• The problem
Answer these questions using the text below about miniature Christmas decorations.
(a) Where were the tree's blinking lights ordered from?
(b) What did one lady use in place of the bow's tiny center loop?
(c) Why does the writer especially like the blue beads?

• Supplied passage
+ + + + + + +

Sunday, December 8, 2019

Time to Get Real

I love Christmas. Today I will decorate the tree. Most people I know already have their trees up, but for me this is the weekend. When I was working, this was the last weekend of the semester when I was furiously grading final college essays and assigning final grades, which was done electrically and so stressful. I couldn't even think of Christmas--shopping, baking, or decorating--until I had my school work done.

With all that there is to do in the real world to prepare for the holidays, I find myself easily distracted by the minis. I really had intended to just put a few decorations on the Pink House. It has a pink tree and a pink poinsettia and that is the extent of its holiday cheer. I was going to make a Christmas tree for the upstairs den, but got frustrated. Then I decided on a tree for the Bellingham. The Pink House didn't need a second tree.

I didn't do a very elegant job with the tree; it has blinking lights ordered from minmum.com in England. A bit too flashy for me, but they will do.

Next I wanted to make some packages for the little pink tree and found a tutorial on how to make tiny bows, which I thought I'd share my version with you.


 Securing a sewing needle in one of my spongy sanding blocks, I was ready to begin. It's about 5/8 " tall, which determines the size of the loops of the bow.


Using 1/8" ribbon, I began threading it on the needle, one loop at a time, working back and forth.






I measured the length of each loop against the needle to get consistent sizes.




In between each layer, I added a dab of white glue to hold in-between  the loops to hold them in place. The original tutorial suggested that fabric glue might saturate the fabric ribbon too much, so I used just enough tacky glue to hold the ribbon in place, pushing down with each loop to apply enough pressure to make the glue take hold. 



Once I had enough loops, I finished with a final dab of glue and let the bow rest to allow the glue to set. Once the glue had dried, I removed the bow from the sanding block and from the needle. I cut the ribbon just long enough to fold it over using tweezers to make the top button loop.


I posted the tutorial on Face Book group Dollhouse Miniatures Tutorials and DYI, and some followers made the bows; many finding the center button too difficult. One lady who thought that making the tiny center loop was so difficult--and it is--cleverly substituted a tiny jewel, making the bow elegant and pretty.


 I experimented with the packages; first using foam board that I can never cut even, so I cut balsa wood blocks for smoother edges.


While I made the packages for my mini tree, I gave them to Lily, who has already decorated her house.


With a bow making technique under control, I decided to decorate the fireplaces in the Bellingham, doin the bedroom fireplace.


I finally found wire based pine boughs that I could bend and shape. From my stash I was able to decorate the garland. I especially like the blue beads because they came from my mother's sewing stash so many years ago. My mom would have loved the dollhouses. The deer is one that I embossed. Using a toothpick and wood in my stash, I made a modern looking statue. The angel is a tree decoration. 








I made more bows for the stair banister, which was hard to photograph. In fact the photos of the Bellingham are all rough because there is so little space between the back of the house and the wall--just enough to work in-- so the lighting is poor.

+ + + + + + +

• Supplied information
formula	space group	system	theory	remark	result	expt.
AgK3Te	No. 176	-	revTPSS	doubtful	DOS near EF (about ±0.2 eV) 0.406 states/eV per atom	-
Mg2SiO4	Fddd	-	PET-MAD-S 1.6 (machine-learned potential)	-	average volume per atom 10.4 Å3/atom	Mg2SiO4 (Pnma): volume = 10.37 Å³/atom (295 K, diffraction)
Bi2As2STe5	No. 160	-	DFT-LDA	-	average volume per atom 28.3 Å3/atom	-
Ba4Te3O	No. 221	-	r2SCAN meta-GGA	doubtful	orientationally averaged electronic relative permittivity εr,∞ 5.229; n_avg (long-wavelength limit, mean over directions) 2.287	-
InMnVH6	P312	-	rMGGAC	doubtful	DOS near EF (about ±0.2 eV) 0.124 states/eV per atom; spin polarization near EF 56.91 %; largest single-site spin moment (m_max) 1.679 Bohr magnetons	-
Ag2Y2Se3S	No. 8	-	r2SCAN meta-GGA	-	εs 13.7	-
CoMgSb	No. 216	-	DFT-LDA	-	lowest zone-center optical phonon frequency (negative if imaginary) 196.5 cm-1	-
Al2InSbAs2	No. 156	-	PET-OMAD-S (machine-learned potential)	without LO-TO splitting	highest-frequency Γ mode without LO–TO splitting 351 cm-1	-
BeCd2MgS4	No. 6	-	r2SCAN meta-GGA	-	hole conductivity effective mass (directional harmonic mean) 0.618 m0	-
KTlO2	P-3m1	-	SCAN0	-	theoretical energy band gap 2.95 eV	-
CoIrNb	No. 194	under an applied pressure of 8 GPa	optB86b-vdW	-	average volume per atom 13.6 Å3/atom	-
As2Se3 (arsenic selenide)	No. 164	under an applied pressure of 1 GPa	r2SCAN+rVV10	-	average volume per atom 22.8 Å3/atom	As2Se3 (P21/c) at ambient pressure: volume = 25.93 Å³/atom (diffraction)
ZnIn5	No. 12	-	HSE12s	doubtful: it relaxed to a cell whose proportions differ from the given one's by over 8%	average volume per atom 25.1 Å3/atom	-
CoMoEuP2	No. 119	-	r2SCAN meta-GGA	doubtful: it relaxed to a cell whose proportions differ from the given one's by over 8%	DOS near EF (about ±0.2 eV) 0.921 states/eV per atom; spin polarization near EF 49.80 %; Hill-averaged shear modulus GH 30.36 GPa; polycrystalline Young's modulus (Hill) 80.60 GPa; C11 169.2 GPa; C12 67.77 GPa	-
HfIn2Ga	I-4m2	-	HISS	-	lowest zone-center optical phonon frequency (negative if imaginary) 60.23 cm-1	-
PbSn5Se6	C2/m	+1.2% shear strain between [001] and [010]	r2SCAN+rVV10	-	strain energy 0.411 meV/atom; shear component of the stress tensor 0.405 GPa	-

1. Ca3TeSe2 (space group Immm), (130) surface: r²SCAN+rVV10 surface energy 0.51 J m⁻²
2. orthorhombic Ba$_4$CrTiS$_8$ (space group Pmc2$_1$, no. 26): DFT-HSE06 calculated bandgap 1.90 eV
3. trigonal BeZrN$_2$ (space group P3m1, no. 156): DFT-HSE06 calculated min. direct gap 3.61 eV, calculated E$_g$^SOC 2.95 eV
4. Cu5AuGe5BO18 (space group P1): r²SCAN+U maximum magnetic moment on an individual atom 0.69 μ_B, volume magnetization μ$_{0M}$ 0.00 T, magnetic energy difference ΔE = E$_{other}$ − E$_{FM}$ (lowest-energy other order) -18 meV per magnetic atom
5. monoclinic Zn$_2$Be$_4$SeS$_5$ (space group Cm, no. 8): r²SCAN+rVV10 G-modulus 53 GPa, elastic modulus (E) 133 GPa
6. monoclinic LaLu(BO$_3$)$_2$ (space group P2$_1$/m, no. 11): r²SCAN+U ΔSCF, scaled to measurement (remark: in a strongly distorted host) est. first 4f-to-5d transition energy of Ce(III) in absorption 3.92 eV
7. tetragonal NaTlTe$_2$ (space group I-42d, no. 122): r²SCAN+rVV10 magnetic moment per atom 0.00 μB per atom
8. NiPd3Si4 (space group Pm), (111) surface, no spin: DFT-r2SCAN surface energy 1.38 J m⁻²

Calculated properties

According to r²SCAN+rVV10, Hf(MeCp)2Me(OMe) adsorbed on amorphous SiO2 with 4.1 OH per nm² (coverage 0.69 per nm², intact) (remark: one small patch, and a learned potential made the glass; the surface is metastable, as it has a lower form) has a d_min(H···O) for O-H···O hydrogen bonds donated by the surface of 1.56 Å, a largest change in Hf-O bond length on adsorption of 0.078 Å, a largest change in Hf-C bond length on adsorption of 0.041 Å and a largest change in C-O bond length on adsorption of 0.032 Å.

+ + + + + + +

• Answer to the exercise
(a) They were ordered from minmum.com in England.
(b) She used a tiny jewel.
(c) The beads came from the sewing stash of the writer's mother many years ago.